Most of the time, it’s not a human consuming the CTI. It’s the system they built.
This is why the CTI strategy for engineers is built around enrichment: improving the quality and structure of the data their systems rely on.
Q:
My detections produce too many false positives. How do I reduce them?
How CTI helps:
— Automatic correlation with external reputation sources
— Normalized risk scoring
— Noise-reducing global allow/deny lists
Q:
Patch management at scale is overwhelming. How do I prioritize?
How CTI helps:
— Exploitation-in-the-wild intelligence
— Threat actor usage patterns
— Sector/region-specific CVE trends
— Alignment with CISA KEV or similar authoritative lists
Q:
How do I secure our software supply chain at scale?
How CTI helps:
— Compromise history of popular libraries
— Malicious package trends
— Version-level risk scoring
— SBOM enrichment and dependency insight
3) Leaders
Head of Security, Director, InfoSec Manager, CISO
Security leaders act as the bridge between the company’s executive management and the security team. In practice this means:
Answering questions and requests from the executive layer,
Identifying security needs and convincing leadership to invest in them.
They often use tools like risk catalogs, maturity frameworks, SWOT analyses, and industry benchmarks. Their biggest challenge is building a compelling narrative that justifies investment. A block of forensic output or malware analysis is useless to them unless it’s translated into business-level meaning.
This is why the CTI strategy for leaders is interpretation.

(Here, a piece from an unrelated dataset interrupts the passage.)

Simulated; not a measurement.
{"formula": "PaIrSi2", "space_group": "Cmcm", "property": "band gap", "method": {"name": "HSE06, without phonons or spin–orbit coupling", "program": "dft", "known_error": "In our tests HSE06 closed several narrow gaps, of up to 0.3 eV, and an optical one of 0.75 eV. A zero can also be false where the real crystal has a lower symmetry."}, "notes": ["The remaining notes are on the crystal's structure and ground state.", "Few compounds of Pa have been made, so a missing competing phase is likelier than usual.", "DFT can miss strong correlation in the 5f bands of protactinium, so the real states at the Fermi level may be quite different."], "values": {"band_gap_eV": 0.0, "band_gap_with_spin_orbit_eV": null}, "structure": {"cell": {"a": 4.097, "b": 16.584, "c": 4.16}, "sites": [["Pa", "4c", 0, 0.1038, 0.25], ["Ir", "4c", 0, 0.325, 0.25], ["Si", "4c", 0, 0.4663, 0.25], ["Si", "4c", 0, 0.7496, 0.25]], "relaxed_in": "r²SCAN", "starting_structure": "a calculated one from the Open Quantum Materials Database"}, "ground_state": {"method": "r²SCAN", "program": "dft", "energy_above_hull_meV_per_atom": 0, "band_gap_eV": 0.0, "band_gap_with_spin_orbit_eV": 0.0, "magnetic_order": "none"}, "notes_on_the_results": {"notes": ["HSE06 with spin–orbit coupling wasn't run, since so plain a metal would have no gap with it either."]}, "run_times": {"this_property": ["HSE06 single point with band energies (8 atoms, 100 k-points, bands at 12 k-points): 78 s on 16 vCPUs (AMD EPYC)."]}}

The value comes not from raw intel, but from connecting the dots into a coherent story.
Q:
A new attack/vulnerability is all over the news. Does it affect us? Do I need to notify the executives?
How CTI helps:
— Targeting patterns of the campaign
— Active exploitation status
— Business impact ready summaries
— Executive friendly briefing materials
Q:
A threat actor claims they have our data. Is the claim legitimate? Do I need to involve the data protection office?
How CTI helps:
— Verification of leaked data (samples, patterns, previews)
— Dark web/voucher analysis
— Actor motivation and credibility
— Regulatory impact assessment
Q:
We might be impacted by campaign XYZ. What is the typical impact on its victims?
How CTI helps:
— Activities observed on other victims
— Potential business impacts (downtime, financial loss, exposure)
— Actor targeting criteria
— Executive-level narrative translation
Q:
We’re preparing a use case to procure a new security product. What are the sector/regional trends? What do the attackers targeting us look like?
How CTI helps:
— Sector-specific threat trend reports
— Benchmarking against similar organizations
— Threat landscape summaries
— Adversary motivation and sophistication profiles
Conclusion
A CTI program is only effective if it knows exactly who it serves. Analysts, engineers, and leaders consume intelligence in completely different ways, speak different languages, and expect different outputs. The goal is to deliver the right information to the right profile in the right format.
Analysts need speed.
Engineers need scale.
Leaders need narrative.
And the true value of threat intelligence lies in empowering the right decision maker at the right moment, with the right context.